Dayflowers are species of the genus Commelina. The one flowering along our weedy roadsides now is COMMELINA ERECTA, sometimes called the Whitemouth Dayflower. See it below:
The blossoms in the above picture hold two large petals above their sexual parts, like white fans. A handlens reveals a third tiny, white petal just below the ovary, and that petal is what gives the plant its Whitemouth name. The top two petals of most members of this species are blue, but around here ours are white, which sometimes happens.
Dayflower blossoms have 3 sepals, 3 petals, 6 stamens of which only 3 are fertile, and the fruits usually are 3-celled capsules. The flower parts being in threes and multiples of three makes sense since dayflowers are monocots, thus closer to lilies and grasses than to dicot daisies and oaks. Dicot flower parts usually appear in fours, fives, or multiples thereof.
One unusual feature of dayflower blossoms is that the three infertile stamens, called staminodes, are yellow, as well as the middle one of the three fertile stamens.

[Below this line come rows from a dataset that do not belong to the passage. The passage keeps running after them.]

We ran SevenNet-l3i5 (machine-learned potential) on a neutral sulfur vacancy (V_S) (site 2 of 2) in Mg2SnS3 (space group Immm) (30-atom supercell, referenced to the pure elements) and found that its E_form is 2.18 eV.

When a neutral oxygen vacancy (V_O) (next to 2 Nb) in Ba2NbTiO6 (space group P4/mmm) (30-atom supercell, referenced to the pure elements) is calculated with PBEsol, the E_form is 6.55 eV.

We ran PET-MAD-S 1.6 (machine-learned potential) on a neutral In interstitial in InAlSb2 (space group P3m1) (36-atom cell, from the pure elements) and found that its E_form is 1.00 eV.

When a neutral aluminum antisite on the antimony site (Al_Sb) (site 1 of 2) in AuAlSb4O12 (space group P2/m) (36-atom supercell, referenced to the pure elements) is calculated with r²SCAN+SOC (remark: doubtful: it includes the strain energy of another functional's geometry), the E_form is -4.43 eV.

When a neutral tungsten vacancy (V_W) (next to 1 Mo, 1 Nb, 3 Ta and 9 W) in TaNbW5Mo (space group R3m) (32-atom supercell, referenced to the pure elements) is calculated with PET-OMAD-S (machine-learned potential), the E_form is 3.25 eV.

We ran MACE-MPA-0 (machine-learned potential) on a neutral native nitrogen interstitial (N_i) in cubic aluminum nitride (space group F-43m) (54-atom supercell, Al-rich conditions) and found that its E_form is 7.24 eV.

We ran MACE-MPA-0 (machine-learned potential) on a neutral molybdenum vacancy (V_Mo) in HfMoCN (space group P3m1) (36-atom supercell, referenced to the pure elements) (remark: doubtful: it relaxed to a cell whose proportions differ from the given one's by over 8%) and found that its E_form is 2.37 eV.

When a neutral silicon antisite on the gold site (Si_Au) in SrAuSi3 (space group I4mm) (25-atom supercell, referenced to the pure elements) is calculated with RPBE (remark: doubtful: it includes the strain energy of another functional's geometry), the E_form is 1.21 eV.

When a neutral nitrogen vacancy (V_N) (next to 6 Sc) in Sc3Y2N5 (space group I4/mmm) (50-atom supercell, referenced to the pure elements) is calculated with PET-OMat-S+D3(BJ) (machine-learned potential), the E_form is 3.51 eV.

When a neutral selenium vacancy (V_Se) in CdZn2S2Se (space group P3m1) (24-atom supercell, referenced to the pure elements) is calculated with PET-OMat-S (machine-learned potential), the E_form is 3.39 eV.

We ran PBE on a neutral silicon antisite on the tin site (Si_Sn) (site 1 of 2) in Sn2Si3C5 (space group Cm) (30-atom supercell, referenced to the pure elements) and found that its E_form is -2.05 eV.

We ran PBEsol on a neutral silicon vacancy (V_Si) (next to 3 Si and 1 Sn) in SnSi3 (space group R-3m) (32-atom supercell, Si-rich conditions) (remark: doubtful: a label or description may not fit the structure that was computed) and found that its E_form is 0.77 eV.

When a neutral C-on-Si antisite (next to 4 Ge) in Si4CGe3 (space group Amm2) (32-atom cell, from the pure elements) is calculated with PBEsol, the E_form is 1.03 eV.

When a neutral nitrogen vacancy (V_N) (next to 5 Nb and 1 Ta) in TaNb3N4 (space group Imm2) (32-atom supercell, referenced to the pure elements) is calculated with PET-OMAD-S (machine-learned potential), the E_form is 2.29 eV.

We ran PBE on the neutral oxygen interstitial (O_i) in In2CS (space group R3m) (28-atom supercell, referenced to the pure elements) (remark: doubtful: it includes the strain energy of another functional's geometry) and found that its E_form is -0.21 eV.

When a neutral O vacancy (next to 3 Ga and 1 Mg) in inverse spinel MgGa2O4 (space group Imma) (28-atom cell, from the pure elements) is calculated with PBEsol, the E_form is 5.02 eV.

We ran PBEsol on a neutral W vacancy (site 2 of 2) in W3Mo2N5 (space group P-6m2) (40-atom cell, from the pure elements) and found that its E_form is -1.41 eV.

We ran PBE on a neutral sulfur vacancy (V_S) (site 1 of 2) in dipotassium disulfide (space group P-62m) (36-atom supercell, S-rich conditions) and found that its E_form is 0.90 eV.

We ran PBE on a neutral copper vacancy (V_Cu) in Ni2Cu (space group P-3m1) (27-atom supercell, Ni-rich conditions) and found that its E_form is 1.31 eV.

When a neutral oxygen vacancy (V_O) (site 1 of 3) in ZrSn3O8 (space group Immm) (24-atom supercell, referenced to the pure elements) is calculated with MS2 (remark: doubtful: it includes the strain energy of another functional's geometry), the E_form is 4.74 eV.

When a neutral fluorine vacancy (V_F) (next to 1 Mn and 2 Ni) in MnNiF4 (space group Cmmm) (24-atom supercell, referenced to the pure elements) is calculated with r²SCAN+rVV10 (remark: doubtful: it includes the strain energy of another functional's geometry), the E_form is 5.37 eV.

We ran MACE-MPA-0 (machine-learned potential) on a neutral gallium vacancy (V_Ga) (site 1 of 2) in Ga2AlP3 (space group P3m1) (24-atom supercell, referenced to the pure elements) and found that its E_form is 2.89 eV.

We ran PBE on a neutral Cd vacancy (site 2 of 5) in Cd5HgS3Te3 (space group Pm) (24-atom cell, from the pure elements) and found that its E_form is 2.18 eV.

When a neutral B vacancy in TiB (space group Pnma) (32-atom cell, B-rich) is calculated with PBEsol, the E_form is 3.52 eV.

We ran WC on a neutral silicon vacancy (V_Si) (site 1 of 9) in GeSi9 (space group R3m) (30-atom supercell, Ge-rich conditions) (remark: doubtful: it includes the strain energy of another functional's geometry) and found that its E_form is 3.32 eV.

We ran PBE on a neutral silicon vacancy (V_Si) (site 1 of 11) in Ge5Si11 (space group Pm) (32-atom supercell, Si-rich conditions) (remark: doubtful: it includes the strain energy of another functional's geometry) and found that its E_form is 2.06 eV.

When a neutral Nb vacancy in ScNbH2 (space group Pmmm) (32-atom cell, from the pure elements) is calculated with PBE, the E_form is 2.13 eV.

We ran revTPSS on a neutral Zn-on-S antisite in Zn2SSe (space group P-4m2) (32-atom cell, from the pure elements) (remark: doubtful: it includes the strain energy of another functional's geometry) and found that its E_form is 4.75 eV.

We ran PBEsol on a neutral gallium vacancy (V_Ga) (site 1 of 8) in a sheet of Ga8Se5S3 (32-atom supercell, referenced to the pure elements) and found that its E_form is 2.64 eV.

When a neutral In vacancy in In4P3Sb (space group P-43m) (32-atom cell, from the pure elements) is calculated with LDA (remark: doubtful: it includes the strain energy of another functional's geometry), the E_form is 3.06 eV.

When a neutral phosphorus vacancy (V_P) (site 1 of 3) in In3Al2P5 (space group Imm2) (30-atom supercell, referenced to the pure elements) is calculated with r²SCAN (remark: doubtful: it includes the strain energy of another functional's geometry), the E_form is 3.17 eV.

We ran PBE on a neutral Ba vacancy (site 3 of 3) in Ba4Nb2O9 (space group P63/m) (30-atom cell, from the pure elements) (remark: doubtful: it includes the strain energy of another functional's geometry) and found that its E_form is 7.79 eV.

In the picture the yellow items are the staminodes and the middle fertile stamen, all held a bit above the ovary. Also you can see the pale two fertile stamens held below the ovary. Surely the splotch of yellow attracts pollinators and the position of the two fertile stamens assures that pollinators get dusted with pollen.
Another unusual feature of dayflower blossoms is that they arise from flower-size, green, leaflike bracts folded down the middle to form something like barely open, flattish clamshells. You can see the bract very clearly beneath the flower on the right in the picture. These bracts protect the delicate blossoms in the bud stage. And, delicate the blossoms are, as the name "dayflower" suggests -- the flowers supposedly lasting only a day before vanishing.
The plants themselves, however, are tougher. Our Whitemouth species is robust enough to inhabit a large distribution area, occurring across much of the US, and south through Mexico into Central America.
Dayflowers belong to the Spiderwort Family, the Commelinaceae.